In The High School Years, Buffy and friends are still navigating their friendship. Willow and Xander are figuring out their roles as the Slayerettes. Buffy is dealing with the fact that she used to be so much like Cordelia and now she is unpopular for the first time in her life, but has the closest friends she’s ever known. Some of these things got brought up at certain points over the course of seven seasons, but they were never fully delved into, and this time in their lives was the perfect time to do it.
I’m very happy to say that this is not a wasted opportunity. It gets off to a somewhat rocky start in attempting to sound like season one Buffy but once the comic gets into what it’s actually trying to say about fitting in, finding your place and being a teenager it really hits its stride.
We manage to gain some sympathy for the villain, at least at first, until her hypocrisy shows through in a big way toward the end. Still, the villains of the book work in the way they’re needed to.

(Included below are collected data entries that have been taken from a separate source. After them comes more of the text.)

Formula & Space group & Case & experiment & Method & Remark & Result \\
\hline
Ti5Ir3Ga2 & P3m1 & - & - & rev-vdW-DF2 & - & density of states within about 0.2 eV of the Fermi energy 1.090 states/eV per atom \\
intermetallic Nb5Ga6 & Cmmm, orthorhombic & - & - & r²SCAN & - & cell volume per atom 16 Å3/atom \\
intermetallic Mn2Rh5Cu & I4/mmm, tetragonal & pressure: 4 GPa & - & r²SCAN & not the ground state & net magnetic moment μ 0.1 μ_B/atom \\
GeSbF5 & P1, triclinic & - & - & HSEsol & - & calculated min. direct gap 5.507 eV \\
Mg & I4/mmm & - & Mg (P63/mmc): volume = 23.24 Å³/atom (diffraction) & GGA-PBEsol & - & cell volume per atom 22 Å3/atom \\
V2MoS2Se4 & P3m1, trigonal & - & - & HSE & - & maximum atom-resolved spin moment 1.225 μB \\
ilmenite-type ZnGeO3 & - & -0.75% isotropic strain within the (11-20) plane & - & HSE & - & lowest photon energy hν with α ≥ 10 μm⁻¹ 5.675 eV; spectral reflectance at 589 nm 9.657 %; n at 589 nm 1.902; imaginary part of the refractive index at 589 nm 0.000; n at 193 nm 2.171; imaginary part of the refractive index at 193 nm 0.242 \\
Cu2GeS2Te & Imm2, orthorhombic & - & - & GGA-PBEsol & without LO-TO splitting & highest Γ-point phonon frequency 368 cm⁻¹ \\
cadmium copper zinc selenide CdCuZn2Se4 & I-42m, tetragonal & - & - & AM05 & doubtful: it includes the strain energy of another functional's geometry & formation enthalpy -0.5 eV/atom \\
magnesium zinc telluride MgZn6Te7 & R3m, rhombohedral & +1.5% isotropic strain within the (11-20) plane & - & GGA-PBEsol & - & CBM effective mass 0.09 m0 \\
intermetallic Fe5Co2Ni & I4/mmm, tetragonal & +1% isotropic strain within the (001) plane & - & BEEF-vdW & - & net magnetic moment μ 2.2 μ_B/atom \\
Mg2ZnSe2Te & I-4m2, tetragonal & - & - & r²SCAN & - & cell volume per atom 27 Å3/atom \\
CsCl-type CsBr & Pm-3m, cubic & -2.4% equibiaxial strain in (110), other strain components zero & - & vdW-DF2 & - & strain energy 6.263 meV atom⁻¹; ⟨σ∥⟩ (tension positive) -1.046 GPa \\
intermetallic SrAuIn & Pnma, orthorhombic & +2.25% equibiaxial strain in (001), other strain components zero & - & r²SCAN & - & density of states within about 0.4 eV of the Fermi energy 0.488 states/eV per atom; strain energy 9.192 meV atom⁻¹; ⟨σ∥⟩ (tension positive) 2.334 GPa \\
C2F3N & P2_1/c, monoclinic & pressure: 1.5 GPa & - & HSE06+D3(BJ) & - & calculated min. direct gap 8.615 eV \\
intermetallic Sc5Ir4Pd & P4/mmm, tetragonal & - & - & optB86b-vdW & - & density of states within about 0.2 eV of the Fermi energy 0.310 states/eV per atom \\
magnesium cadmium mercury telluride MgCd2Hg2Te5 & Imm2, orthorhombic & +1.5% isotropic strain within the (001) plane & - & HSE & - & calculated E_gap 1.0 eV \\
intermetallic Fe5CoZn2 & Pbam, orthorhombic & - & - & PBEsol+DMFT & - & maximum dynamically screened moment of a d shell in the paramagnetic state 2.008 μB; highest instantaneous on-site magnetic moment of the d electrons 2.429 μB \\
CaSr3Pd & I4mm & on the lattice of BaSr3Pd & - & r²SCAN & - & density of states within about 0.2 eV of the Fermi energy 0.736 states/eV per atom; modulus of rigidity (Hill average) 9.69 GPa; VRH Young's modulus 23.04 GPa; elastic tensor component C11 30.16 GPa; elastic tensor component C12 8.77 GPa; elastic tensor component C13 5.22 GPa \\
V3Hf3GeSi2 & P-62m, hexagonal & - & - & GAM & - & cell volume per atom 16 Å3/atom \\
intermetallic CrRhPtPd & P4mm, tetragonal & - & - & PET-OMat-S (machine-learned potential) & - & formation enthalpy -0.1 eV/atom \\
Hf4Si2AsS & P-6m2, hexagonal & - & - & GGA-PBEsol & doubtful & n at 589 nm 2.890; imaginary part of the refractive index at 589 nm 2.558 \\
fcc Fe & Fm-3m & - & volume = 11.58 Å³/atom (diffraction) & DFT-LDA & - & cell volume per atom 10 Å3/atom \\
lanthanum iron iridium germanide La2FeIr4Ge3 & P-4m2, tetragonal & - & - & PBEsol+DMFT & not the ground state & maximum dynamically screened moment of a d shell in the paramagnetic state 2.235 μB; highest instantaneous on-site magnetic moment of the d electrons 2.575 μB \\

Like any Buffy story, the biggest strengths here are the characters. All of the best episodes and even the best comics are the ones that are a little smaller, more focused on the interactions between the core cast. Freaks & Geeks takes us back to a time when it was all new, and when these characters we’ve loved throughout the years were still new in each other’s lives.
I’ll admit that I’m not a great fan of the manga style, it’s just something that’s never really appealed to me on a strong level, but the artwork is very good and fits this book rather well. Somehow the script and images work so well together that you can either read this like an American graphic novel or a manga at your own discretion, because there’s definitely a balance of both styles. There are moments that feel lifted directly from a manga, but the overall style of the storytelling feels very much like a traditional graphic novel.
When it was first announced, I was skeptical of The High School Years. Well, maybe not totally skeptical, but I didn’t really see the point considering how far we’d come since then.
But that is the point, I think. If The High School Years is a new Buffy brand then Freaks & Geeks makes sure it starts off on the right foot. This takes us back to a much simpler time in Buffy’s life and that is refreshing in its own way. I miss this kind of Buffy story, even though I love seeing everyone continue to grow in Season 10. I’m very glad to see that it turns out we can have both.